Not everyone believes what many of us quite likely think about the world: What we see is what there is and that’s that. Let’s move on. We can call that the hard-bitten, common sense view of things, and that view of life is responsible in large measure for all the busyness (which is the derivation of the word business, let’s remember) that makes up and takes up our days.
Scholars who think about these things will point to the fact that it is language that makes such coordinated effort possible. With language we presume to name all the things we see and hear and sense in our experience, and with those names and nouns we can put together a civilization. Now those who do not believe that what is obvious is all there is to reality are sometimes prone also to believe that language has its limits: it’s impossible to put a word to every last particle of reality, and so language is at best a pointer to what’s really going on silently behind the scenes.
It’s a fascinating subject, in part because if the only things that are real are what we have words for, then we better be spending a lot more time improving language education. And if language can’t capture every last bit of reality, then how well we use it is even more important, for subtle truths are easily missed or misunderstood. As it happens, I managed to find myself the other day deep in a paragraph on this interesting subject and I came upon a curious sentence similar to this one: Although language can never really express all that we want to say, we shouldn’t be reticent to use it well as a way to suggest, even if we can’t clearly articulate, our deeper thoughts. The phrase reticent to use it jumped out at me, and as we’ll see, either the author slipped in using it, or was crafting his words quite astutely.
The adjective reticent means to be disinclined to speak, to be silent or reserved or uncommunicative. It derives from the same Latin verb (tacēre, meaning to be silent) that gives us the adjectives tacit (unspoken) and taciturn (not wishing to speak). Traditional usage manuals will regularly caution writers not to confuse reticent with reluctant; the adjective reluctant means being unwilling to do something, and although being quiet can be one way to express one’s reluctance, silence and unwillingness do not always go together. It is just because there is a distinction to be made here that the language lookouts sound the alarm when reticent poses as reluctant.
But did the author slip in writing we shouldn’t be reticent to use it instead of we shouldn’t be reluctant to use it, or was he demonstrating a particular artfulness in his own use of language? The sentence begins with a concession, an admission of the fact that language can’t express everything; but still the author doesn’t believe that we shouldn’t try to use language well, for after all, he believes, there’s often much more than words can say and we can at least use language to hint at that much more. In other words, we shouldn’t stay silent (reticent) in using language well, because we won’t then have a chance even to allude to or hint at or intimate the realities that stand behind our words.
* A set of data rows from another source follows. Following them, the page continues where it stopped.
DFT results

compound & symmetry & system & experiment & functional & remark & result \\
\hline
ordered W₀.₂₅Mo₀.₇₅Se₂ & P-6m2 & - & - & PBE+D3(BJ) & - & computed maximum gap around the Fermi energy 0.771 eV; computed HOMO-LUMO gap 0.771 eV \\
ordered W₀.₂₅Mo₀.₇₅S₂ & Cm & - & - & HSE06 hybrid DFT & - & computed maximum gap around the Fermi energy 1.470 eV; computed HOMO-LUMO gap 1.470 eV \\
rocksalt AgCl & - & Hg_Ag defect, 12.5% Hg-doped & undoped AgCl (Fm-3m): band gap 3.3 eV (approximate) & r2SCAN meta-GGA & - & computed maximum gap around the Fermi energy 0.252 eV; computed HOMO-LUMO gap 0.000 eV \\
PtSnS₂Se₂ & P3m1 & Te_S defect (next to 3 Pt), substituted fraction x = 1/8 & - & HSE06 hybrid DFT & - & computed maximum gap around the Fermi energy 0.214 eV; computed HOMO-LUMO gap 0.214 eV \\
Sc₂Ge₂Te₅ & P-3m1 & V_Te⁰ defect (next to 3 Ge and 3 Sc), 36-atom simulation cell & - & HSE06 hybrid DFT & - & computed maximum gap around the Fermi energy 0.646 eV; computed HOMO-LUMO gap 0.646 eV \\
GeTi₂VO₈ & Cmm2 & - & - & HSE03 & doubtful & computed maximum gap around the Fermi energy 2.340 eV \\
TiZrBa₂O₆ & Fm-3m & - & TiZrBa2O6 (alloy, Pm-3m): band gap 3.3 eV (diffuse reflectance) & DFT (PBEsol) & - & computed maximum gap around the Fermi energy 2.363 eV; computed HOMO-LUMO gap 2.363 eV \\
LuF3 & P-3m1 & Zr substituting for Lu, under +1.2% of biaxial strain in the (0001) plane, 1 in 9 & - & DFT (PBE) & doubtful & computed maximum gap around the Fermi energy 6.313 eV \\
CrWSe₄ & P-6m2 & - & - & HSE06 hybrid DFT & - & computed maximum gap around the Fermi energy 0.820 eV; computed HOMO-LUMO gap 0.820 eV \\
SiO₂ & I4/mcm & B_Si defect, substituted fraction x = 1/8 & undoped SiO2 (phase not stated): band gap 9.0 eV (300 K) & HSE06@PBE & - & computed maximum gap around the Fermi energy 5.818 eV; computed HOMO-LUMO gap 1.194 eV; net magnetic moment of the simulation cell (spin only) 0.995 μ_B; maximum local spin moment 0.131 μ_B \\
PbSiCTe & - & sheet & - & SCAN & - & computed maximum gap around the Fermi energy 0.700 eV; computed HOMO-LUMO gap 0.700 eV \\
Zr₂SiGeO₈ & I-4 & V_O⁰ defect (next to 1 Si), 24-atom simulation cell & - & DFT (PBE) & - & computed maximum gap around the Fermi energy 2.095 eV; computed HOMO-LUMO gap 2.095 eV \\
ordered Cd₀.₂₅Zn₀.₇₅O & Pm & Sn_Zn defect (site 2 of 3), -1.5% biaxial strain in the (001) plane (indexed on the ordered cell), 1 in 12 & Cd0.25Zn0.75O (alloy, P63mc): band gap 2.46 eV (film, near-band-edge luminescence) & HSE06 hybrid DFT & - & computed maximum gap around the Fermi energy 1.224 eV; computed HOMO-LUMO gap 1.224 eV \\
Mg₂SiO₄ & P-3m1 & N_O defect (site 2 of 2), substituted fraction x = 1/24 & undoped Mg2SiO4 (forsterite, Pnma): band gap 8.8 eV & HSEsol & - & computed maximum gap around the Fermi energy 2.948 eV; computed HOMO-LUMO gap 2.749 eV; net magnetic moment of the simulation cell (spin only) 1 μ_B; maximum local spin moment 0.533 μ_B \\
TiBaO₃ & Pm & V_Ti⁰ defect, 30-atom simulation cell & undoped TiBaO3 (P4mm): band gap 3.25 eV & DFT (PBEsol) & - & computed maximum gap around the Fermi energy 2.401 eV; computed HOMO-LUMO gap 0.000 eV \\
AgAuF4 & Fmmm & Pb substituting for Ag, 1 in 4 & - & DFT (PBEsol) & doubtful: the moment doesn't fit the electron count, so bands are partly filled on this k-mesh & computed maximum gap around the Fermi energy 1.273 eV; computed HOMO-LUMO gap 0.000 eV \\
Be₂Cd₃S₅ & Cm & Se_S defect (site 5 of 5), substituted fraction x = 1/15 & - & HSE06@PBE & - & computed maximum gap around the Fermi energy 2.321 eV; computed HOMO-LUMO gap 2.321 eV \\
Sc5Al2N7 & R-3m & O substituting for N (site 3 of 4), 4.76% O & - & DFT (PBEsol) & - & computed maximum gap around the Fermi energy 0.333 eV; computed HOMO-LUMO gap 0.000 eV \\
Al₃BN₄ & Cmc2₁ & Cuᵢ⁰ defect, 32-atom simulation cell & - & DFT (PBE) & doubtful: the moment doesn't fit the electron count, so bands are partly filled on this k-mesh & computed maximum gap around the Fermi energy 2.292 eV; computed HOMO-LUMO gap 0.000 eV \\
SiGe & R-3m & - & Si0.5Ge0.5 (alloy, amorphous): optical gap 1.45 eV (film, hydrogenated a-Si,Ge:H, about 50 at.% Ge, glow discharge, Tauc plot) & PBE0@PBE & - & computed maximum gap around the Fermi energy 1.551 eV; computed HOMO-LUMO gap 1.551 eV \\
MgMnTe2 & P-4m2 & In substituting for Mg, 1 in 8 & - & HSE06 hybrid DFT & - & computed maximum gap around the Fermi energy 1.550 eV; computed HOMO-LUMO gap 0.338 eV; maximum local spin moment 4.422 μ_B \\
Al₂GaScO₆ & R3 & V_O⁰ defect (site 2 of 2), 40-atom simulation cell & - & HSE06 hybrid DFT & - & computed maximum gap around the Fermi energy 4.258 eV; computed HOMO-LUMO gap 4.258 eV \\
PbFI & - & Bi_Pb defect in a sheet, +1.5% in-plane biaxial strain, 1 in 8 substituted & - & HSE06 hybrid DFT & doubtful & computed maximum gap around the Fermi energy 1.722 eV \\
W₄S₄Se₃Te & Pm & - & - & HSE06 hybrid DFT & - & computed maximum gap around the Fermi energy 1.453 eV; computed HOMO-LUMO gap 1.453 eV \\
W2SSe3 & P3m1 & - & - & HSE06 hybrid DFT & - & computed maximum gap around the Fermi energy 1.358 eV; computed HOMO-LUMO gap 1.358 eV \\
WSSe & P-6m2 & - & WSSe (P3m1): optical gap 1.84 eV (film, 1 layer, photoluminescence band centre) & B3LYP & - & computed maximum gap around the Fermi energy 1.920 eV; computed HOMO-LUMO gap 1.920 eV \\
cubic perovskite TiSrO₃ & - & La_Sr defect, 25% La-doped & undoped TiSrO3 (Pm-3m): band gap 3.2 eV (powder, photoelectrochemical photocurrent spectrum) & DFT (PBE) & - & computed maximum gap around the Fermi energy 2.133 eV; computed HOMO-LUMO gap 0.000 eV \\
Zn₇S₂Se₂Te₃ & P1 & V_Se⁰ defect (site 2 of 2), 28-atom simulation cell & - & DFT (PBEsol) & - & computed maximum gap around the Fermi energy 1.152 eV; computed HOMO-LUMO gap 1.152 eV \\
LaSi₂TaO₈ & I-4m2 & - & - & r2SCAN meta-GGA & - & computed maximum gap around the Fermi energy 3.483 eV; computed HOMO-LUMO gap 3.483 eV \\
ordered Cd₀.₂₅Zn₀.₇₅Te & P3m1 & Cdᵢ⁰ defect, 32-atom simulation cell & - & r2SCAN meta-GGA & - & computed maximum gap around the Fermi energy 0.430 eV; computed HOMO-LUMO gap 0.430 eV \\
MgSiN2 & P3m1 & - & MgSiN2 (Pna21): band gap 5.6 eV (X-ray emission and absorption) & SCAN & - & computed maximum gap around the Fermi energy 1.881 eV; computed HOMO-LUMO gap 1.881 eV \\
ordered Mg₀.₂₅Zn₀.₇₅O & Cm & -2.4% biaxial strain in the (11-20) plane & Mg0.25Zn0.75O (alloy, wurtzite, P63mc): band gap 3.8 eV (film, 300 K, optical absorption) & PBE0 & - & computed maximum gap around the Fermi energy 3.676 eV; computed HOMO-LUMO gap 3.676 eV \\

First-principles data

1. PbSiC2 [P3m1, trigonal]: PET-OMat-S (machine-learned potential) (remark: without LO-TO splitting) highest zone-center phonon frequency 767 cm-1
2. GaAlPSb [R3m], +1.5% biaxial strain in the (10-10) plane: GGA-PBEsol (remark: without LO-TO splitting) highest zone-center phonon frequency 373 cm-1
3. ordered Mg0.5Zn0.5O [P3m1, trigonal]: GGA-PBE (remark: without LO-TO splitting) highest zone-center phonon frequency 516 cm-1
4. 2H-SiC [P63mc, hexagonal], -0.75% isotropic strain within the (0001) plane: PET-OMat-S (machine-learned potential) (remark: without LO-TO splitting) highest zone-center phonon frequency 814 cm-1; vs lab value: unstrained SiC (3-layer polytype, F-43m): highest zone-centre phonon 795 cm⁻¹ (Raman)
5. Ti2SnHfO8 [P2, monoclinic]: MACE-MPA-0 (machine-learned potential) (remark: without LO-TO splitting) highest zone-center phonon frequency 753 cm-1
6. MoW2Nb [P4mm, tetragonal]: GGA-PBEsol (remark: without LO-TO splitting) highest zone-center phonon frequency 262 cm-1
7. MoSe2, 2D form: GGA-PBEsol (remark: without LO-TO splitting) highest zone-center phonon frequency 355 cm-1
8. gamma-MoC [P-6m2, hexagonal]: PET-MAD-S 1.6 (machine-learned potential) (remark: without LO-TO splitting) highest zone-center phonon frequency 542 cm-1
9. Ti3MoN2 [Imm2]: PET-OMAD-S (machine-learned potential) (remark: without LO-TO splitting) highest zone-center phonon frequency 656 cm-1
10. SnIn [C2/m]: GGA-PBEsol (remark: without LO-TO splitting) highest zone-center phonon frequency 116 cm-1
11. L12 ScGa3 [Pm-3m]: LDA (remark: without LO-TO splitting) highest zone-center phonon frequency 261 cm-1
12. YInAl2N4 [Pmm2]: PET-MAD-S 1.6+D3(BJ) (machine-learned potential) (remark: without LO-TO splitting) highest zone-center phonon frequency 720 cm-1
13. GeVCSn [Pmm2]: GGA-PBE (remark: without LO-TO splitting) highest zone-center phonon frequency 593 cm-1
14. ordered Zn0.5Hg0.5S0.5Te0.5 [P4/mmm, tetragonal]: GGA-PBEsol (remark: without LO-TO splitting) highest zone-center phonon frequency 229 cm-1
15. Zr2TiMoSi8 [P2]: PET-OMat-S (machine-learned potential) (remark: without LO-TO splitting) highest zone-center phonon frequency 401 cm-1
16. LiGaSn2O6 [R3]: SevenNet-0 (machine-learned potential) (remark: without LO-TO splitting) highest zone-center phonon frequency 620 cm-1
17. VH [Fm-3m, cubic], constrained to the CoH lattice: MACE-MPA-0 (machine-learned potential) (remark: without LO-TO splitting) highest zone-center phonon frequency 1480 cm-1
18. AlGa2BiN4 [Pm, monoclinic]: PET-OMAD-S+D3(BJ) (machine-learned potential) (remark: without LO-TO splitting) highest zone-center phonon frequency 697 cm-1
19. beta-brass (ZnCu) [Pm-3m, cubic]: LDA (remark: without LO-TO splitting) highest zone-center phonon frequency 216 cm-1
20. Al2NiTi [I4/mmm, tetragonal]: MACE-MPA-0 (machine-learned potential) (remark: without LO-TO splitting) highest zone-center phonon frequency 333 cm-1
21. ordered CoGe0.25Si0.75 [R3, rhombohedral]: PET-OMAD-S (machine-learned potential) (remark: without LO-TO splitting) highest zone-center phonon frequency 421 cm-1
22. ThSb2 [P4/nmm, tetragonal], +1.5% biaxial strain in (110), no Poisson relaxation: GGA-PBEsol (remark: without LO-TO splitting) highest zone-center phonon frequency 142 cm-1
23. AlN [P63/mmc, hexagonal], NiAs-type starting geometry: GGA-PBE (remark: without LO-TO splitting) highest zone-center phonon frequency 775 cm-1; vs lab value: AlN (F-43m): highest zone-centre phonon 646 cm⁻¹ (film, infrared spectroscopic ellipsometry)
24. ordered Mg0.25Hg0.25Zn0.5Te [P-4m2, tetragonal], uniaxially strained by -1.5% along [100]: GGA-PBE (remark: without LO-TO splitting) highest zone-center phonon frequency 273 cm-1
25. TiO2 (anatase): rigid-ion Morse (force field) (remark: without LO-TO splitting) highest zone-center phonon frequency 776 cm-1; vs lab value: highest zone-centre phonon 639 cm⁻¹ (anatase, powder, Raman)
26. Mo4NbLu [F-43m, cubic]: PET-OMat-S (machine-learned potential) (remark: without LO-TO splitting) highest zone-center phonon frequency 328 cm-1
27. ordered Sb0.5P0.5As2Ga2 [Cm, monoclinic]: SevenNet-l3i5+D3(BJ) (machine-learned potential) (remark: without LO-TO splitting) highest zone-center phonon frequency 355 cm-1
28. ordered Sn0.125Si0.875 [R3, rhombohedral], at 6 GPa: LDA (remark: without LO-TO splitting) highest zone-center phonon frequency 516 cm-1
29. Sn2ZnNi [P-3m1, trigonal], -2% isotropic strain within the (0001) plane: SevenNet-l3i5 (machine-learned potential) (remark: without LO-TO splitting) highest zone-center phonon frequency 202 cm-1
30. AlCoAg [I4mm, tetragonal], +4.5% isotropic strain within the (001) plane: r²SCAN (remark: without LO-TO splitting) highest zone-center phonon frequency 300 cm-1
31. MoVSi4 [C2/m, monoclinic]: SevenNet-0 (machine-learned potential) (remark: without LO-TO splitting) highest zone-center phonon frequency 353 cm-1
32. ordered Sn0.5Ge0.5O2 [I41md, tetragonal], -1.5% isotropic strain within the (001) plane: GGA-PBEsol (remark: without LO-TO splitting) highest zone-center phonon frequency 826 cm-1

Perhaps he’s saying that it’s not so much a question of being reluctant as it is of staying silent, and to miss that point in an attempt to indict him on a misdemeanor charge of grammatical solecism is to miss a lot.
Still, I’m for indicting, because I had to change his wording (from reticent to use to reticent in using) to propose a defense for his use of that adjective. But it is true that the ideas of staying silent and being reluctant blend into each other here, which is exactly why we should be so careful in our revision work. If the world and our experiences in it are so grand as to be ultimately outside the boundaries of language, then that’s all the more reason to preserve the distinctions that words and grammar make, for if we can in the end only point to the deeper things, we should be sure we’re pointing ourselves and others in the right direction.